# In vanilla policy gradient is the baseline lagging behind the policy?

Vanilla policy gradient algorithm (using baseline to reduce variance) acc to here (page 16)

Initialize policy parameter θ, baseline b

for iteration=1, 2, . . . do

Collect a set of trajectories by executing the current policy

At each timestep in each trajectory, compute

the return $$R_{t}= \sum_{t'=t}^{T-1}\gamma^{t'-t}r_{t'}$$

the advantage estimate $$\hat{A}_{t} = R_{t} - b(s_{t})$$

Re-fit the baseline, by minimizing $$\lVert b(s_{t}) - R_{t} \rVert^{2}$$

summed over all trajectories and timesteps.

Update the policy, using a policy gradient estimate $$\hat{g}$$,

which is a sum of terms $$\nabla_{\theta}log\pi(a_{t}|s_{t},\theta)\hat{A_{t}}$$

• At line 6, advantage estimate is computed by subtracting baseline from the returns
• At line 7, baseline is re-fit minimizing mean squared error between state dependent baseline and return
• At line 8, we update the policy using advantage estimate from line 6

So is the baseline expected to be used in the next iteration when our policy has changed?

To compute the advantage we subtract the state value $$V(s_{t})$$ from the action value $$Q(s_{t},a_{t})$$, under the same policy, then why is the old baseline used here in advantage estimation?

So is the baseline expected to be used in the next iteration when our policy has changed?

Yes.

To compute the advantage we subtract the state value $$V(s_{t})$$ from the action value $$Q(s_{t},a_{t})$$, under the same policy, then why is the old baseline used here in advantage estimation?

The precise value of the baseline is not that important.
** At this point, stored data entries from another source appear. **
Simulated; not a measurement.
{"formula": "Sr3CdRhO6", "space_group": "R-3c", "property": "effective masses", "method": {"name": "r²SCAN without spin–orbit coupling or phonons, as the bare bands' conductivity masses, averaged over each edge's carriers at 300 K", "program": "The DFT code and BoltzTraP2 26.3.1", "known_error": "Our tests don't cover masses that fail their checks, or that are from a gap under 0.1 eV."}, "notes": ["Carrier masses, by BoltzTraP2 on the DFT code's bands in r²SCAN without spin–orbit coupling, whose gap is 0.06 eV. They are averaged over the carriers in all of a band edge's valleys at 300 K, with one relaxation time, and over magnetic domains. Below, k is in the reciprocal axes of the conventional cell. The figures in these notes are only a guide, and aren't given as values.", "The remaining notes are on the crystal's structure and ground state.", "r²SCAN can choose the wrong magnetic order, or give one to a crystal that really has none."], "caution": "Some of these results are doubtful; see the notes after them.", "values": {"electron_mass_mₑ": null, "hole_mass_mₑ": null}, "structure": {"cell": {"a": 9.629, "c": 11.569}, "sites": [["Sr", "18e", 0.3639, 0, 0.25], ["Cd", "6a", 0, 0, 0.25], ["Rh", "6b", 0, 0, 0], ["O", "36f", 0.0221, 0.178, 0.3953]], "relaxed_in": "r²SCAN", "starting_structure": "a guess, made by putting other elements into another crystal's structure, and relaxing or resizing it with learned potentials"}, "ground_state": {"method": "r²SCAN", "program": "dft", "energy_above_hull_meV_per_atom": 0, "magnetic_order": "ferromagnetic"}, "notes_on_the_results": {"notes": ["Electrons, whose edge lies at a point near k = (0.21, 0, 0.6): 6.08 mₑ in the ab plane and 3.60 along c, with a harmonic mean of 4.95. Their density-of-states mass, that of one band with both spins which would hold as many carriers as all their valleys do, is 3.51 mₑ. At the edge's own wavevector, the next band of its spin lies 0.15 eV higher. Among the states within 0.1 eV of the edge, that vertical distance falls to zero. The other spin's edge lies about 2.47 eV higher.", "Holes, whose edge lies at a point near k = (0, 0.61, 0.79): 3.23 mₑ in the ab plane and 3.07 along c, with a harmonic mean of 3.18. Their density-of-states mass, that of one band with both spins which would hold as many carriers as all their valleys do, is 3.03 mₑ. At the edge's own wavevector, the next band of its spin lies 0.30 eV lower. Among the states within 0.1 eV of the edge, that vertical distance falls to about 0.10 eV. The other spin's edge lies about 0.19 eV lower.", "With a gap under 0.1 eV the masses are unsure, since a slight error in the levels could close it, or change a light mass greatly.", "The remaining notes are on the crystal's structure and ground state.", "A distortion to a lower symmetry strains the crystal by up to 0.7% and shifts atoms by up to 0.04 Å, which is averaged out in the structure that is given.", "Without a U, the gap in r²SCAN of a compound with moments on an open d shell can be several times too narrow.", "The ground state leaves out spin–orbit coupling, which is strong on Rh, and can change or remove the moments, and with them the order and any gap."]}, "run_times": {"this_property": ["r²SCAN single point with band energies, 7 runs (22 atoms, 288 k-points, spin-polarised): from 48 s (bands at 27 k-points) to 1.9 min (bands at 320 k-points) on 16 vCPUs (Intel Xeon), summing to 9.0 min.", "BoltzTraP2, band interpolation and Boltzmann transport (22 atoms, 9 bands, 589 irreducible k-points): 22 s on 4 vCPUs (Intel Xeon).", "Together these used 2.4 vCPU-hours."]}}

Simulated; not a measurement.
{"formula": "TiCoGa", "space_group": "P-62m", "property": "electric field gradients and quadrupole couplings", "method": {"name": "r²SCAN", "program": "dft", "known_error": "In our tests on 74 crystals, none a known magnet or with a U, 83 quadrupole couplings lay typically 10% from the measured ones, but small ones can be far off, and in four salts with nearly degenerate d orbitals Fe's Mössbauer splittings were mostly 1.6 to 3 times too large."}, "notes": ["The gradients are for atoms at rest. Vzz is the tensor's principal value of largest size. A coupling is the size of eQVzz/h, for the isotope's tabulated quadrupole moment Q (Stone, IAEA, INDC(NDS)-0833, 2021). A site's number counts its element's sites in the structure's order.", "The remaining notes are on the crystal's structure and ground state.", "r²SCAN puts the magnetic metals Cr, Fe and Co too low in energy beside many of their compounds, so one that has been made can seem unstable, most of all where that element is among its competing phases.", "r²SCAN can give a metal moments that are too large, or that the real one lacks, and can choose the wrong order."], "caution": "Some of these results are doubtful; see the notes after them.", "values": {"sites": {"Ti": {"Vzz_1e21_V_per_m2": 0.79, "asymmetry": 0.62, "isotope": "49Ti", "quadrupole_coupling_size_MHz": 4.73, "highest_NQR_line_MHz": 0.973}, "Co1": {"Vzz_1e21_V_per_m2": 8.98, "asymmetry": 0.0, "isotope": "59Co", "quadrupole_coupling_size_MHz": 91.2, "highest_NQR_line_MHz": 19.5}, "Co2": {"Vzz_1e21_V_per_m2": 6.8, "asymmetry": 0.0, "isotope": "59Co", "quadrupole_coupling_size_MHz": 69.1, "highest_NQR_line_MHz": 14.8}, "Ga": {"Vzz_1e21_V_per_m2": 6.22, "asymmetry": 0.23, "Vzz_axis": "along c", "isotope": "69Ga", "quadrupole_coupling_size_MHz": 25.7, "highest_NQR_line_MHz": 13.0}}}, "structure": {"cell": {"a": 6.871, "c": 2.958}, "sites": [["Ti", "3f", 0.3864, 0, 0], ["Co", "1a", 0, 0, 0], ["Co", "2d", "1/3", "2/3", 0.5], ["Ga", "3g", 0.7199, 0, 0.5]], "relaxed_in": "r²SCAN", "starting_structure": "a calculated one from the Alexandria database"}, "ground_state": {"method": "r²SCAN", "program": "dft", "energy_above_hull_meV_per_atom": 47, "magnetic_order": "ferrimagnetic", "kind_of_order_is_decided_in_this_method": false}, "notes_on_the_results": {"notes": ["By Löwdin's projections, Ga's p orbital along the axis of Vzz holds 0.79 electrons, and the two across it 0.95 each on average. These counts move charge from anions to cations, so they compare only between sites with like neighbours, and to about 0.03 electron. In our tests an imbalance of under 0.2 electron followed the gradient poorly.", "At Ti, Co1 and Co2, a coarser mesh of k-points may change the gradient by up to a quarter, or by 0.04 × 10²¹ V/m² where it is small.", "The gradients are those of the magnetic state, whose order, uneven filling of the orbitals or slight distortion can give a site a gradient or an asymmetry that the structure's symmetry forbids. Where it makes a site's atoms differ, the largest is given. Vzz runs from +6.47 to +6.80 at Co2. An NQR line leaves out the hyperfine field of that order, which would split it.", "The remaining notes are on the crystal's structure and ground state.", "The magnetic order is undecided, since most of the net moment is that of Co spins, alone or in chains or layers, on which the other spins' couplings largely cancel, and no order was obtained that differs only in that these alternate."]}, "run_times": {"this_property": ["r²SCAN single point with electric field gradients, 2 runs (9 atoms, spin-polarised): 1.7 min (2,100 k-points) and 3.3 min (4,032 k-points) on 16 vCPUs (AMD EPYC).", "r²SCAN single point (9 atoms, 833 k-points, spin-polarised): 60 s on 16 vCPUs (AMD EPYC).", "Together these used 97 vCPU-minutes."]}}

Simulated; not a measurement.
{"formula": "Sc6Al2ON", "space_group": "Fm-3m", "property": "relaxed structure and formation energy", "method": {"name": "r²SCAN", "program": "dft", "known_error": "On compounds other than oxides and halides in our tests, it missed measured formation enthalpies by 0.06 eV per atom and volumes by 1.6% on average. Its competing phases and elements may have used one too. Put on one zero, their energies agreed within 0.13 meV per atom in nine of ten, but about one magnetic run in fifty ended in another state."}, "notes": ["A learned potential took the relaxation's first steps, and DFT finished it. No distortion of lower symmetry was looked for, except any that an order of spins or orbitals brings, so the crystal may be unstable against one.", "The hull is built from a list of measured and predicted phases of these elements, in the same method. Most of those were relaxed by a learned potential and then loosely by DFT, which in a few left the potential's cell as it was.", "In our tests the cohesive energies of 22 transition metals missed by 0.4 eV per atom on average, and a compound carries its elements' errors in proportion.", "The states at the Fermi level are averaged over about 0.1 eV.", "Our list of phases has no other structure of this formula, so none was compared."], "structure": {"cell": {"a": 8.774}, "sites": [["Sc", "24e", 0.252, 0, 0], ["Al", "8c", 0.25, 0.25, 0.25], ["O", "4a", 0, 0, 0], ["N", "4b", 0.5, 0.5, 0.5]], "relaxed_in": "r²SCAN", "before_relaxation": {"source": "a calculated one from the Alexandria database", "space_group": "Fm-3m", "cell": {"a": 8.813}, "sites": [["Sc", "24e", 0.2523, 0, 0], ["Al", "8c", 0.25, 0.25, 0.25], ["O", "4a", 0, 0, 0], ["N", "4b", 0.5, 0.5, 0.5]]}}, "values": {"formation_energy_eV_per_atom": -1.391, "energy_above_hull_meV_per_atom": 0, "cohesive_energy_eV_per_atom": 5.29, "band_gap_eV": 0.0, "states_at_fermi_level_per_eV_per_atom": 0.55, "unenhanced_sommerfeld_coefficient_mJ_per_K2_per_mol_of_atoms": 1.31, "density_g_per_cm3": 3.48, "volume_Å3_per_atom": 16.88, "magnetic_order": "none", "dimensions_of_bonding": 3, "is_polar": false, "nearest_neighbours_Å": {"Sc–N": 2.18, "Sc–O": 2.21, "Sc–Al": 3.1}, "neighbours": {"Sc": "1 N at 2.18 Å, 1 O at 2.21 Å (N–Sc–O 180°), 8 Sc (4 at 3.08 and 4 at 3.13 Å) and 4 Al at 3.10 Å", "Al": "12 Sc at 3.10 Å [cuboctahedron]", "O": "6 Sc at 2.21 Å [OSc₆ octahedron]", "N": "6 Sc at 2.18 Å [NSc₆ octahedron]"}, "lowest_mixture_of_other_formulas": [{"formula": "Sc3AlN", "space_group": "Pm-3m", "share_of_atoms": 0.5, "formation_energy_eV_per_atom": -1.197, "structure_is_by_analogy": true}, {"formula": "Sc3AlO", "space_group": "Pm-3m", "share_of_atoms": 0.5, "formation_energy_eV_per_atom": -1.565, "structure_is_from": "OQMD"}], "energy_above_that_mixture_meV_per_atom": -11}, "notes_on_the_results": {"notes": ["The formation energy is relative to hcp Sc (ferromagnetic in r²SCAN, unlike the real metal; the moments lower it by about 40 meV per atom), fcc Al, O₂ molecules and N₂ molecules.", "The relaxed crystal is itself among the listed phases, one from Alexandria.", "No lower state came from starting with parallel spins. The first, coarse run had moments, which died in the relaxation."]}, "run_times": {"relaxation_and_ground_state": ["The learned potential PET-MAD, first guess at the structure, which DFT may not use (10 atoms): 11 s on 4 vCPUs (AMD EPYC).", "r²SCAN single point, 5 runs (10 atoms): from 7 s (6×6×6 k-mesh, light settings) to 12 s (6×6×6 k-mesh, spin-polarised, light settings) on 4 vCPUs (AMD EPYC), summing to 49 s.", "r²SCAN relaxation (10 atoms, 6×6×6 k-mesh, spin-polarised, 4 steps): 11 s on 16 vCPUs (AMD EPYC).", "r²SCAN single point with band energies (10 atoms, 7×7×7 k-mesh, bands at 68 k-points): 17 s on 4 vCPUs (AMD EPYC).", "Together these used 8.1 vCPU-minutes."]}}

What is important is that the baseline does not depend on the action choice, $$a$$, so it does not impact the gradient estimations or update steps for the policy function you are trying to improve.

You could in theory use a fixed offset instead of $$V(s)$$, or any arbitrary function that does not depend on $$a$$. In some settings the average reward $$\bar{R}$$ seen so far is used.

Using a rough approximation to $$V(s)$$ - and thus an approximate advantage function overall is useful as it removes a large source of variance in gradient estimates (the inherent value of the current state under the current policy, which is irrelevant to search for adjustments to that policy). The more accurate $$V(s)$$ is, the lower variance, thus faster and more reliable convergence, so you do want it to be a good estimate. But a little bit of lag behind policy updates is acceptable and does not break the algorithm.

For more on this, see Sutton & Barto, chapter 13, section 13.4.